Move a FoundationDB cluster to new machines.

Challenge

You need to move an existing cluster to new machines, and you don’t want to risk data loss or downtime during the process.

Explanation

Use basic administrative commands to add new machines to your cluster, migrate the data, and remove the old machines. Recipe

To move your cluster to new machines, perform the following steps:

  1. Provision your new machines.
  2. Install the FoundationDB packages on each of the new machines.
  3. Stop the FoundationDB service on the new machines:

$ sudo service foundationdb stop

  1. Copy the fdb.cluster file from any one of the old machines to each of the new machines. If you need to modify the default configuration (e.g. changing the data storage location), you should do so now.

  2. Restart the FoundationDB service on each new machine:

    $ sudo service foundationdb start
    
  3. Start fdbcli and run status details. This should show a number of processes equal to both old and new machines, with processes on the original machines serving as the cluster coordinators.
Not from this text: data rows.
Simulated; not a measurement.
{"formula": "Tl3PmSb2S6", "space_group": "C2/m", "property": "effective masses", "method": {"name": "r²SCAN+rVV10 without spin–orbit coupling or phonons, as the bare bands' conductivity masses, averaged over each edge's carriers at 300 K", "program": "Our DFT code and BoltzTraP2 26.3.1", "known_error": "We have no test with 4f electrons in the core, and in our tests against HSE06 with spin–orbit coupling, r²SCAN's mean masses were 8% off for the electrons of 12 semiconductors and 13% off for the holes of nine, which were mostly too light."}, "notes": ["A carrier's mass is the harmonic mean over directions.", "The distance to the next band is the least at one k-point, among the states within 0.1 eV of the edge.", "Spin–orbit coupling on its heavy atoms can change the masses markedly.", "Real 4f levels, which are left out, can lie within the gap, and then take the place of a band edge.", "Coordinates of k are in the reciprocal axes of the conventional cell.", "The remaining notes are on the crystal's structure and ground state.", "Pm is calculated as trivalent, with its 4f electrons held in the core, so their moment and levels are left out. Its PAW file is pslibrary's, regenerated with an added f projector that was set by agreement with VASP.", "Without spin–orbit coupling, a narrow gap in r²SCAN+rVV10 of a compound of Sb, Te, Hg or Tl can be too wide as well as too narrow.", "With spin–orbit coupling a gap in r²SCAN+rVV10 is usually too narrow, so it needn't be nearer the real one than the gap without.", "The ground state's values with spin–orbit coupling are our DFT code's without it, plus the changes that VASP finds in r²SCAN, since our DFT code can't add it with our PAW files that hold 4f electrons in the core."], "caution": "Some of these results are doubtful; see the notes after them.", "values": {"electron_mass_mₑ": 0.23, "electron_masses_by_direction_mₑ": {"along [10−1]": 0.13, "at 7° from [101]": 0.34, "along b": 0.37}, "electron_density_of_states_mass_mₑ": 0.25, "effective_density_of_conduction_states_at_300_K_per_cm3": 3.1e+18, "conduction_bottom_at": "zone-boundary point k = (0, 1, 0)", "distance_to_the_next_conduction_band_eV": 0.95, "hole_mass_mₑ": 0.99, "hole_masses_by_direction_mₑ": {"at 15° from a": 0.56, "at 15° from the normal to the ab plane": 1.4, "along b": 2.0}, "hole_density_of_states_mass_mₑ": 2.5, "effective_density_of_valence_states_at_300_K_per_cm3": 1e+20, "valence_top_at": "near k = (0, 0.33, 0)", "distance_to_the_next_valence_band_eV": 0.01}, "structure": {"cell": {"a": 7.009, "b": 12.125, "c": 7.721, "beta": 107.57}, "sites": [["Tl", "2a", 0, 0, 0], ["Tl", "4g", 0, 0.3357, 0], ["Pm", "2d", 0, 0.5, 0.5], ["Sb", "4h", 0, 0.1663, 0.5], ["S", "4i", 0.2271, 0, 0.7023], ["S", "8j", 0.2391, 0.3305, 0.7067]], "relaxed_in": "r²SCAN+rVV10", "starting_structure": "a calculated one from the Alexandria database"}, "ground_state": {"method": "r²SCAN+rVV10", "program": "our DFT code", "energy_above_hull_meV_per_atom": 28, "magnetic_order_without_4f_moments": "none"}, "notes_on_the_results": {"notes": ["HSE06 puts the valence top at Γ, so the holes' masses may differ from these.", "The remaining notes are on the crystal's structure and ground state.", "The ground state's band edges weren't searched for again with spin–orbit coupling, so its gap with that may be too wide."]}, "run_times": {"this_property": ["Our DFT code, r²SCAN+rVV10 single point with band energies, 6 runs (12 atoms, 30 k-points): from 8 s (bands at 55 k-points) to 27 s (bands at 261 k-points) on 16 vCPUs, summing to 1.9 min.", "Our DFT code, r²SCAN+rVV10 single point with band energies (12 atoms, 30 k-points, bands at 1 k-point): 4 s on 4 vCPUs (AMD EPYC).", "BoltzTraP2, band interpolation and Boltzmann transport (12 atoms, 3 bands, 720 irreducible k-points): 25 s on 4 vCPUs (Intel Xeon).", "Together these used 33 vCPU-minutes."]}}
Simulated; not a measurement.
{"material": "amorphous SiO₂/largely crystalline HfO₂ with an oxide layer of 75% Ca and 25% Sn", "family": "dipole layers between amorphous silica and largely crystalline hafnia", "design": {"dopant": "Sn", "codopant": "Ca", "share": 75}, "added_cations_1e14_per_cm2": {"Ca": 5.44, "Sn": 1.81}, "method": "Learned potentials made this structure. NEP89 quenched the two films, and PET-MAD relaxed them, and then, with every mass set to 25 u, melted the middle of the stack at 5000 K, held it at 3200 K for 4.5 ps, cooled it to 1400 K in 9 ps and then to 100 K, and relaxed it. r²SCAN at 500 eV (PAW, Γ point, dipole correction) then relaxed it for up to 12 steps, towards 0.12 eV/Å. Atoms tagged 0 stayed where the potentials put them, and those tagged 2 moved as one body. The undoped stacks' and crystalline oxides' values were calculated beforehand in the DFT code, with the same PAW files. A threshold shift is the vacuum step of a blank, which is the same stack with a layer of HfO₂, less this stack's.", "check_against_measurements": "This method missed its check: for six elements, differences between mean shifts were 0.32 V off, where 0.25 was allowed and predicting no change gives 0.44. That supports a large change's direction, and not its size. The other quantities are unchecked. No measured shift was compared for Ca. No measured shift was compared for Sn.", "limits": "There is no silicon channel, gate metal or fixed charge, and the layer was put at the interface by hand. The potentials have no explicit long-range electrostatics. PET-MAD's energies favour large dipoles more than r²SCAN's do, so it probably exaggerates differences between layers. The slab's free faces can set its gap. The melt's height is fixed by an assumed volume for each oxide, which the added thickness mostly repeats.", "note": "This is one small glass. Its step scatters from glass to glass by 0.6 to 1.2 V, depending on the layer, so only the mean of many is a prediction. A state's shares are as the DFT code divides it among the atoms, and another division would give other shares.", "zero_of_the_shifts": "The blank only adds HfO₂ to HfO₂, which should shift nothing, yet its vacuum step lies 0.26 ± 0.05 V from that of the stack with no layer, for an unknown cause. So the zero of these shifts is unsure by about that much, and those from the blank were mostly more negative than the measured ones.", "threshold_shift_of_all_cells_V": {"mean": -0.666, "standard_error": 0.08, "cells": 123, "mean_from_the_stack_with_no_layer": -0.394}, "r2SCAN": {"vacuum_step_hafnia_less_silica_eV": -3.371, "slab_gap_eV": 2.032, "highest_filled_state_shares": {"O": 0.94, "Si": 0.03, "Hf": 0.0, "Sn": 0.0, "Ca": 0.03}, "lowest_empty_state_shares": {"O": 0.57, "Si": 0.02, "Hf": 0.12, "Sn": 0.26, "Ca": 0.03}, "threshold_shift_V": 2.269, "largest_force_left_eV_per_angstrom": 0.069, "dopants": {"Ca": {"effective_coordination_number": 4.16, "oxygen_bond_angstrom": 2.292, "share_of_its_oxygens_on_Si": 0.8, "share_of_its_oxygens_on_Hf": 0.35}, "Sn": {"effective_coordination_number": 4.92, "oxygen_bond_angstrom": 2.013, "share_of_its_oxygens_on_Si": 0.56, "share_of_its_oxygens_on_Hf": 0.44}}, "Si_O_Si_bridges": 37, "oxygens_on_one_Si": 22, "O_O_bonds": 0}, "structure_from_the_learned_potentials": {"cell_angstrom": [10.5, 10.5, 29.0], "elements": "O Si O Si O O Si Si O Si O Si O O O O Si O O O O Si Si O O O Si O O O O O Si O O O O Si O O O O Si O O Si Si Si O O O Si O O Si O O O O O O Si Si O O O O O Si Si Si Si O O O O O Hf O Hf O Hf O O O O Hf O O O Hf O O O Hf Hf O O O O O Hf O O O Hf O O O O O Hf Hf Hf Hf Hf Hf O O Hf O O O O Hf Hf O Hf O O Hf O Hf O O O O Hf Hf Hf O O O O O O O O O Sn Ca Ca Ca O O O O Ca O Sn Ca Ca", "tags": "110001111000001110101000011001101010100010010100000011001001111111111100121211121111221212211211111221221222122112122122212212122222111122121211111111111111111111", "positions_angstrom": [[0.288, 7.989, 15.25], [6.244, 3.174, 10.917], [5.775, 4.204, 5.648], [0.482, 7.724, 6.291], [7.397, 4.171, 7.658], [2.771, 3.733, 10.078], [6.367, 0.146, 11.49], [8.234, 6.987, 16.536], [7.43, 5.408, 10.123], [7.151, 4.893, 6.211], [1.87, 5.605, 8.527], [2.647, 4.184, 8.537], [4.549, 8.046, 6.549], [10.038, 4.964, 7.523], [7.23, 2.611, 9.759], [5.259, 6.672, 11.104], [5.812, 5.78, 9.912], [0.224, 9.252, 5.747], [7.987, 7.824, 9.899], [6.677, 8.81, 7.662], [5.687, 1.635, 11.416], [1.114, 0.074, 6.2], [10.056, 5.0, 5.892], [2.691, 8.866, 8.452], [0.391, 0.531, 7.568], [2.122, 4.753, 12.501], [2.236, 3.402, 11.57], [0.072, 7.45, 7.867], [1.223, 1.496, 5.418], [10.05, 6.052, 10.002], [10.079, 1.013, 12.56], [8.544, 4.627, 5.387], [1.364, 4.87, 13.941], [0.797, 4.043, 5.411], [3.106, 2.36, 12.438], [3.434, 2.932, 5.702], [6.797, 10.121, 10.026], [5.918, 7.465, 7.18], [4.088, 4.281, 7.802], [10.306, 6.548, 5.409], [5.432, 2.033, 16.086], [8.363, 1.619, 7.753], [0.286, 5.98, 8.547], [0.744, 2.82, 11.278], [2.669, 10.062, 6.253], [4.497, 3.399, 16.263], [9.507, 0.617, 8.375], [7.537, 9.067, 9.008], [5.611, 6.534, 8.472], [2.092, 7.518, 6.239], [8.942, 9.605, 8.48], [4.738, 3.371, 6.605], [6.493, 3.797, 12.386], [9.752, 1.157, 9.88], [7.131, 2.637, 8.142], [1.788, 3.089, 7.665], [4.308, 0.028, 14.432], [5.706, 2.26, 7.376], [6.842, 6.506, 6.243], [3.054, 2.61, 16.031], [1.03, 3.348, 14.492], [0.307, 1.274, 11.068], [4.378, 9.156, 13.414], [10.402, 5.518, 13.758], [5.08, 7.886, 14.095], [2.174, 5.871, 14.969], [5.199, 9.68, 12.058], [9.148, 0.167, 14.858], [9.065, 10.437, 13.212], [8.562, 6.467, 10.539], [1.808, 2.898, 6.027], [3.081, 8.616, 6.887], [3.954, 9.531, 17.434], [2.01, 8.967, 23.609], [5.614, 0.008, 19.97], [5.51, 8.965, 23.605], [8.33, 8.616, 16.983], [10.006, 4.37, 18.376], [8.81, 7.899, 19.551], [3.761, 2.568, 23.171], [9.465, 3.244, 16.74], [0.909, 2.668, 16.326], [2.875, 8.996, 12.897], [4.345, 4.088, 17.722], [3.763, 4.037, 21.78], [7.263, 4.036, 21.789], [7.186, 1.766, 19.617], [2.019, 6.524, 23.553], [5.419, 5.53, 19.931], [0.26, 4.04, 21.792], [7.26, 2.563, 23.176], [7.058, 6.262, 17.392], [1.024, 2.847, 18.722], [9.01, 6.523, 23.56], [3.643, 6.481, 19.35], [7.519, 9.317, 18.792], [7.971, 6.944, 14.92], [0.666, 8.539, 17.76], [2.63, 4.887, 19.875], [2.014, 3.716, 23.601], [7.265, 1.311, 21.589], [3.713, 0.614, 16.282], [3.769, 6.565, 21.595], [0.253, 1.314, 21.594], [10.202, 0.784, 17.433], [5.513, 5.154, 22.077], [0.258, 9.286, 21.795], [7.264, 6.564, 21.598], [8.982, 2.647, 19.356], [3.759, 9.285, 21.788], [9.009, 3.715, 23.609], [0.079, 1.246, 19.394], [1.169, 6.546, 16.713], [3.762, 7.816, 23.182], [0.405, 7.869, 19.636], [0.26, 7.819, 23.188], [9.011, 5.156, 22.085], [1.768, 0.091, 19.936], [5.512, 1.272, 23.541], [7.261, 7.816, 23.185], [3.76, 1.31, 21.589], [8.866, 0.048, 19.954], [7.263, 9.283, 21.791], [5.512, 6.521, 23.554], [3.699, 10.009, 19.308], [0.259, 2.568, 23.179], [3.553, 1.379, 18.41], [5.512, 10.399, 22.072], [0.263, 6.566, 21.603], [9.009, 8.967, 23.613], [2.009, 10.403, 22.078], [5.508, 3.713, 23.602], [7.188, 6.359, 19.439], [1.664, 0.442, 15.738], [7.193, 0.663, 17.957], [8.798, 5.186, 19.861], [2.009, 1.276, 23.546], [9.009, 10.403, 22.079], [3.757, 3.154, 19.38], [2.014, 5.156, 22.079], [6.045, 8.055, 19.156], [9.007, 1.272, 23.552], [3.074, 6.726, 17.456], [5.624, 2.892, 19.794], [0.659, 6.155, 18.866], [2.57, 8.145, 19.762], [1.136, 4.551, 16.972], [9.566, 6.137, 16.942], [7.556, 0.197, 12.636], [9.562, 7.24, 13.716], [2.93, 9.056, 10.536], [6.308, 6.104, 12.949], [1.985, 0.53, 13.271], [8.464, 6.599, 12.152], [5.291, 4.214, 10.093], [9.652, 8.993, 12.853], [1.523, 0.25, 11.045], [4.332, 6.505, 15.648], [4.919, 4.397, 15.082], [10.468, 9.703, 16.248], [5.002, 2.521, 13.521], [7.951, 1.69, 16.18]]}, "structure_after_r2SCAN": {"cell_angstrom": [10.5, 10.5, 29.0], "elements": "O Si O Si O O Si Si O Si O Si O O O O Si O O O O Si Si O O O Si O O O O O Si O O O O Si O O O O Si O O Si Si Si O O O Si O O Si O O O O O O Si Si O O O O O Si Si Si Si O O O O O Hf O Hf O Hf O O O O Hf O O O Hf O O O Hf Hf O O O O O Hf O O O Hf O O O O O Hf Hf Hf Hf Hf Hf O O Hf O O O O Hf Hf O Hf O O Hf O Hf O O O O Hf Hf Hf O O O O O O O O O Sn Ca Ca Ca O O O O Ca O Sn Ca Ca", "tags": "110001111000001110101000011001101010100010010100000011001001111111111100121211121111221212211211111221221222122112122122212212122222111122121211111111111111111111", "positions_angstrom": [[0.21, 7.907, 15.16], [6.22, 3.165, 10.897], [5.775, 4.204, 5.648], [0.482, 7.724, 6.291], [7.397, 4.171, 7.658], [2.775, 3.695, 10.062], [6.335, 0.146, 11.461], [8.134, 6.854, 16.432], [7.408, 5.384, 10.082], [7.151, 4.893, 6.211], [1.87, 5.605, 8.527], [2.647, 4.184, 8.537], [4.549, 8.046, 6.549], [10.038, 4.964, 7.523], [7.226, 2.611, 9.761], [5.253, 6.661, 11.097], [5.794, 5.771, 9.898], [0.224, 9.252, 5.747], [7.976, 7.812, 9.883], [6.677, 8.81, 7.662], [5.648, 1.625, 11.384], [1.114, 0.074, 6.2], [10.056, 5.0, 5.892], [2.691, 8.866, 8.452], [0.391, 0.531, 7.568], [2.11, 4.737, 12.44], [2.234, 3.366, 11.538], [0.072, 7.45, 7.867], [1.223, 1.496, 5.418], [10.04, 6.035, 10.0], [10.058, 0.972, 12.541], [8.544, 4.627, 5.387], [1.291, 4.819, 13.836], [0.797, 4.043, 5.411], [3.096, 2.34, 12.433], [3.434, 2.932, 5.702], [6.792, 10.118, 10.019], [5.918, 7.465, 7.18], [4.088, 4.281, 7.802], [10.306, 6.548, 5.409], [5.33, 1.991, 16.066], [8.363, 1.619, 7.753], [0.286, 5.98, 8.547], [0.739, 2.787, 11.279], [2.669, 10.062, 6.253], [4.372, 3.342, 16.222], [9.507, 0.617, 8.375], [7.537, 9.067, 9.008], [5.611, 6.534, 8.472], [2.092, 7.518, 6.239], [8.942, 9.605, 8.48], [4.738, 3.371, 6.605], [6.477, 3.768, 12.374], [9.727, 1.147, 9.885], [7.131, 2.637, 8.142], [1.788, 3.089, 7.665], [4.281, -0.017, 14.394], [5.706, 2.26, 7.376], [6.842, 6.506, 6.243], [2.949, 2.531, 15.96], [0.954, 3.296, 14.382], [0.293, 1.25, 11.053], [4.368, 9.116, 13.376], [10.336, 5.462, 13.638], [5.082, 7.86, 14.063], [2.074, 5.796, 14.902], [5.182, 9.664, 12.035], [9.1, 0.103, 14.811], [9.023, 10.405, 13.16], [8.536, 6.441, 10.487], [1.808, 2.898, 6.027], [3.081, 8.616, 6.887], [3.848, 9.421, 17.32], [1.872, 8.842, 23.497], [5.474, -0.123, 19.865], [5.372, 8.84, 23.493], [8.208, 8.477, 16.874], [9.91, 4.248, 18.282], [8.696, 7.792, 19.45], [3.623, 2.442, 23.059], [9.368, 3.128, 16.649], [0.81, 2.597, 16.184], [2.865, 8.935, 12.872], [4.174, 3.987, 17.7], [3.625, 3.912, 21.668], [7.124, 3.91, 21.677], [7.06, 1.637, 19.503], [1.881, 6.399, 23.441], [5.295, 5.408, 19.832], [0.122, 3.914, 21.68], [7.121, 2.438, 23.064], [6.967, 6.11, 17.287], [0.912, 2.741, 18.675], [8.871, 6.398, 23.448], [3.503, 6.322, 19.234], [7.418, 9.191, 18.642], [7.904, 6.831, 14.819], [0.557, 8.429, 17.656], [2.466, 4.76, 19.802], [1.876, 3.59, 23.489], [7.126, 1.185, 21.477], [3.636, 0.544, 16.218], [3.63, 6.44, 21.483], [0.114, 1.188, 21.482], [10.102, 0.656, 17.358], [5.375, 5.029, 21.965], [0.12, 9.16, 21.683], [7.125, 6.438, 21.486], [8.846, 2.535, 19.251], [3.62, 9.16, 21.676], [8.87, 3.589, 23.497], [-0.052, 1.133, 19.283], [1.057, 6.448, 16.612], [3.623, 7.691, 23.07], [0.287, 7.762, 19.53], [0.122, 7.693, 23.076], [8.872, 5.03, 21.973], [1.619, -0.058, 19.832], [5.373, 1.146, 23.429], [7.122, 7.69, 23.073], [3.621, 1.185, 21.477], [8.72, -0.059, 19.85], [7.124, 9.157, 21.679], [5.373, 6.396, 23.442], [3.57, 9.868, 19.189], [0.12, 2.442, 23.067], [3.41, 1.251, 18.342], [5.373, 10.274, 21.96], [0.124, 6.441, 21.491], [8.87, 8.841, 23.501], [1.87, 10.277, 21.966], [5.369, 3.588, 23.49], [7.061, 6.245, 19.325], [1.589, 0.358, 15.656], [7.082, 0.546, 17.838], [8.673, 5.079, 19.758], [1.87, 1.15, 23.434], [8.87, 10.277, 21.967], [3.604, 3.008, 19.332], [1.875, 5.03, 21.967], [5.943, 7.938, 19.011], [8.868, 1.147, 23.44], [2.956, 6.622, 17.354], [5.488, 2.748, 19.7], [0.546, 6.053, 18.77], [2.458, 8.005, 19.652], [1.034, 4.44, 16.892], [9.47, 6.012, 16.836], [7.511, 0.213, 12.626], [9.492, 7.183, 13.632], [2.916, 9.018, 10.505], [6.291, 6.067, 12.916], [1.988, 0.483, 13.208], [8.406, 6.561, 12.098], [5.265, 4.21, 10.096], [9.576, 8.95, 12.795], [1.509, 0.227, 11.028], [4.212, 6.472, 15.535], [4.801, 4.352, 15.061], [10.427, 9.629, 16.137], [4.986, 2.49, 13.492], [7.823, 1.614, 16.073]]}, "run_times": ["melt and quench of 2 cells with the learned potential PET-MAD, 64 runs (162 atoms): 1,901 to 6,134 s each on 4 vCPUs (AMD EPYC, Intel Xeon).", "r²SCAN relaxation, 128 runs (162 atoms): 123 to 1,045 s each on 16 vCPUs (AMD EPYC, Intel Xeon).", "HSE06 single point, 4 runs (162 atoms): 644 to 1,051 s each on 16 vCPUs (Intel Xeon)."]}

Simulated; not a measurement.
{"formula": "TiMnGa2", "space_group": "P4/mmm", "property": "magnetic ground state among collinear orders", "method": {"name": "r²SCAN", "program": "dft", "known_error": "On metals of V to Ni other than oxides and halides in our tests, it told rightly whether a magnet has a net moment or is an antiferromagnet in 82 of 96, made strong magnets' net moments 14% too large on average, and gave moments to 13 of 22 that have no magnetic order. Its competing phases and elements may have used any of our builds. Put on one zero, their energies agreed within 0.13 meV per atom in nine of ten, but about one magnetic run in fifty ended in another state."}, "notes": ["The moments are spins alone, and a site's is that within a sphere whose radius is about 0.4 of its atom's shortest bond.", "Moments that are too large can reverse the polarisation's sign, as they do in iron.", "In our tests r²SCAN made most magnetic metals' net moments too large, a few by over half. A weak moment can be several times too large, and even a large one may not be real."], "caution": "Some of these results are doubtful; see the notes after them.", "structure": {"cell": {"a": 2.786, "c": 7.633}, "sites": [["Ti", "1a", 0, 0, 0], ["Mn", "1b", 0, 0, 0.5], ["Ga", "2h", 0.5, 0.5, 0.2592]], "relaxed_in": "r²SCAN", "starting_structure": "a calculated one from the Alexandria database"}, "values": {"magnetic_order": "ferromagnetic", "kind_of_order_is_decided_in_this_method": false, "net_moment_μB_per_formula_unit": 3.32, "magnetisation_T": 0.65, "site_moments_μB": {"Ti": -0.06, "Mn": 3.48, "Ga": -0.06}, "spin_polarisation_at_fermi_level_percent": -29, "list_of_orders": [{"order": "parallel spins", "energy_meV_per_magnetic_atom": 0}, {"order": "spins opposed in none of the Mn–Mn pairs at 2.78 Å, none at 3.93 Å and all at 7.65 Å", "energy_meV_per_magnetic_atom": 4.3}, {"order": "spins opposed in half of the Mn–Mn pairs at 2.78 Å, half at 3.93 Å and all at 7.65 Å", "energy_meV_per_magnetic_atom": 71}, {"order": "spins opposed in 1/4 of the Mn–Mn pairs at 2.78 Å, half at 3.93 Å and none at 7.65 Å", "energy_meV_per_magnetic_atom": 77}, {"order": "spins opposed in all of the Mn–Mn pairs at 2.78 Å, none at 3.93 Å and none at 7.65 Å", "energy_meV_per_magnetic_atom": 192}]}, "ground_state": {"method": "r²SCAN", "program": "dft", "energy_above_hull_meV_per_atom": 37}, "notes_on_the_results": {"notes": ["By their coarse meshes of k-points, the list's energies can be several meV off.", "The polarisation is averaged over about 0.1 eV, and is negative since it favours the minority spin.", "The crystal lies 37 meV per atom above another structure of this formula, one from Alexandria in space group P4/mmm too but with its atoms arranged differently.", "The magnetic order is undecided, since the lowest states are too close to rank with confidence. One of them has opposed spins and no net moment, and the values are for another.", "This is the lowest state found from nine collinear starts. The list's distances and energies, per Mn, are from rougher runs with fewer k-points, on the structure relaxed from parallel spins. With the two compared states relaxed and with the full k-points, the best other state lies 2.4 meV per Mn higher. The list leaves out further states, from +172 up."]}}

  4. Exclude the original machines from the cluster using exclude in fdbcli. This command will not return until all database state has been moved off of the original machines and fully replicated to the new machines. For example:

    fdb> exclude 192.168.1.1:4500 192.168.1.2:4500 192.168.1.3:4500
    
  5. Run coordinators auto in fdbcli to move coordination state to the new machines. Please note that this will cause the fdb.cluster file to be updated with the addresses of the new machines. Any currently connected clients will be notified and (assuming they have appropriate file system permissions) will update their own copy of the cluster file. As long as the original machines are still running, any clients that connect to them will be automatically forwarded to the new cluster coordinators. However, if you have a client that has not yet connected or only connects intermittently, you will need to copy the new cluster file from one of the new machines to the client machine.

  6. The status details command in the fdbcli will now show only the new processes (both as workers and coordinators), and you can safely shut down the older machines.